Sitting or Squatting - Libuyu & Lusaka, Zambia



Visiting households and their toilets, constructed and delivered as part of the Devolution Trust Fund’s Libuyu Sanitation Project in Livingstone. Successful pre-fabrication, quick construction (one or two days a householder reported) and an affordable charge to the household: $100 being reported as opposed to the approx. $1,000 the mason individually built prototypes are costing for Lusaka Mtendere households. No information yet as to what the prefabs cost the project.


Note the squat type toilet which also enables a shower to be installed in the same unit (pipe can just be seen on the outside of the unit …. though disconnected in this one). Household surveys in Lusaka showed that although present sanitation in Mtendere was overwhelmingly pit latrines with squat holes, willingness to pay was only for pedestal/sitting toilets. Which therefore meant a shower had to be in an additional room, all adding to the cost. And a presumption that it will lead to later problems for some users in not being able to clear their bowels so easily, the body being designed to defecate in a squatting position.

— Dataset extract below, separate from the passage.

0.9626], ["O", 0.2837, 0.9732, 0.7039], ["La", 0.4315, 0.0605, 0.7486], ["Be", 0.2014, 0.8405, 0.9227], ["O", 0.3065, 0.1534, 0.8373], ["O", 0.2928, 0.6087, 0.7414], ["Be", 0.3293, 0.5274, 0.657], ["O", 0.9481, 0.9747, 0.6455], ["Be", 0.4607, 0.0707, 0.9432], ["La", 0.102, 0.4175, 0.9278], ["Be", 0.1388, 0.5539, 0.7302], ["O", 0.4042, 0.1685, 0.9618], ["Be", 0.9197, 0.5711, 0.718], ["O", 0.5921, 0.1872, 0.9227], ["O", 0.6839, 0.3682, 0.6463], ["Be", 0.6325, 0.9713, 0.9494], ["Be", 0.0098, 0.0167, 0.6778], ["O", 0.588, 0.4883, 0.7207], ["Be", 0.1759, 0.6786, 0.9509], ["O", 0.0101, 0.5028, 0.8452], ["O", 0.5848, 0.2658, 0.7135], ["O", 0.5118, 0.5265, 0.9608], ["O", 0.4305, 0.5187, 0.8315], ["O", 0.8176, 0.5174, 0.6915], ["La", 0.8885, 0.9581, 0.7355], ["Be", 0.4274, 0.6539, 0.8398], ["O", 0.1185, 0.3875, 0.8741], ["O", 0.0162, 0.5375, 0.9622], ["Be", 0.1462, 0.5097, 0.8549], ["La", 0.1976, 0.1032, 0.9347], ["O", 0.3496, 0.6728, 0.6443], ["Be", 0.4726, 0.1395, 0.8981], ["O", 0.941, 0.7151, 0.8428], ["O", 0.4638, 0.955, 0.6457], ["N", 0.6381, 0.0142, 0.7364], ["O", 0.9771, 0.7221, 0.7818], ["O", 0.5216, 0.1143, 0.8649], ["O", 0.9775, 0.5071, 0.6476], ["La", 0.1489, 0.7235, 0.8159], ["Be", 0.6674, 0.9872, 0.7695], ["La", 0.4643, 0.6761, 0.9337], ["O", 0.7759, 0.1343, 0.9557], ["O", 0.8418, 0.6688, 0.6462], ["O", 0.4609, 0.4919, 0.6474], ["O", 0.1814, 0.8215, 0.9592], ["Be", 0.3407, 0.325, 0.6592], ["O", 0.0382, 0.3949, 0.7238], ["Be", 0.8306, 0.5045, 0.6576], ["O", 0.1203, 0.8457, 0.6435], ["La", 0.8251, 0.2714, 0.7538], ["La", 0.6764, 0.6552, 0.8594], ["O", 0.5457, 0.7245, 0.7249], ["La", 0.4123, 0.8559, 0.8795], ["Be", 0.496, 0.8315, 0.6579], ["O", 0.2803, 0.6275, 0.9639], ["O", 0.9766, 0.9272, 0.8121], ["O", 0.5608, 0.7898, 0.8469], ["O", 0.5846, 0.2448, 0.7814], ["Be", 0.6483, 0.733, 0.789], ["O", 0.9888, 0.9788, 0.9605], ["O", 0.7605, 0.5825, 0.9009], ["Be", 0.7025, 0.4337, 0.7165], ["O", 0.4024, 0.238, 0.8985], ["O", 0.7166, 0.879, 0.7769], ["O", 0.8287, 0.875, 0.8805], ["Be", 0.559, 0.8751, 0.7175], ["O", 0.3023, 0.5273, 0.6902], ["La", 0.5723, 0.4042, 0.929], ["Be", 0.4687, 0.3238, 0.7168], ["O", 0.1017, 0.9574, 0.746], ["La", 0.2103, 0.7612, 0.6764], ["N", 0.8233, 0.1716, 0.8615], ["O", 0.6002, 0.9172, 0.915], ["N", 0.1989, 0.6833, 0.9132], ["O", 0.8312, 0.6292, 0.9624], ["Be", 0.8859, 0.4209, 0.8237], ["O", 0.4414, 0.8147, 0.693]]}, "definitions": "The barrier for holes is the channel's valence edge less the insulator's, and that for electrons is the insulator's conduction edge less the channel's. By our own rule, the glass's valence edge passes over one filled level for every 20 anions, which in oxides usually puts it 0.2 to 0.7 eV under the highest, and with nitrogen can put it further. Its conduction edge passes over up to as many empty levels that are spread over fewer than ten atoms.", "run_times": ["r²SCAN and HSE06 on the channel's crystal (4 atoms): 11 s on 16 vCPUs (Intel Xeon).", "melt, quench and vibrations of the glass with PET-MAD, 6 runs (118 atoms): 1,017 to 1,913 s each on 4 vCPUs (AMD EPYC, Intel Xeon).", "r²SCAN relaxation of the glass in the DFT code, 6 runs (118 atoms): 192 to 790 s each on 16 vCPUs (AMD EPYC, Intel Xeon).", "levels of the glass in the DFT code, once with HSE06 and twice with dielectric-dependent PBE0, 6 runs (118 atoms): 216 to 395 s each on 16 vCPUs (AMD EPYC, Intel Xeon).", "melt and quench of the insulator on the channel with PET-MAD, 10 runs (301 atoms): 750 to 2,170 s each on 16 vCPUs (AMD EPYC, Intel Xeon).", "r²SCAN relaxation of the stack in the DFT code, 10 runs (391 atoms): 477 to 1,384 s each on 16 vCPUs (AMD EPYC, Intel Xeon)."]}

LWSC colleagues also reported that their experience of squat plate design toilets also leads to much more sand and grit entering into the sewer, coming off people’s feet and easily washed into the trap. I was recommending the squat plate and shower to minimise costs in both sanitaryware and rooms and to have the benefit of the shower water to keep the toilet cleaner. Pedestal toilets are also prone to misuse and breakage.

All the new NGO built prototype toilets for the project in Mtendere have pedestals.


But we found one existing (school staff) toilet which seemed to have found a way to combine the two approaches, that is with platform ‘footrests’ on either side of the pedestal which seemed to allow (I tried) for sitting or squatting, as the user prefers. Though note that there is no toilet seat, as appears usual for pedestal toilets in practice in such settings, being so easily damaged and relatively expensive to replace.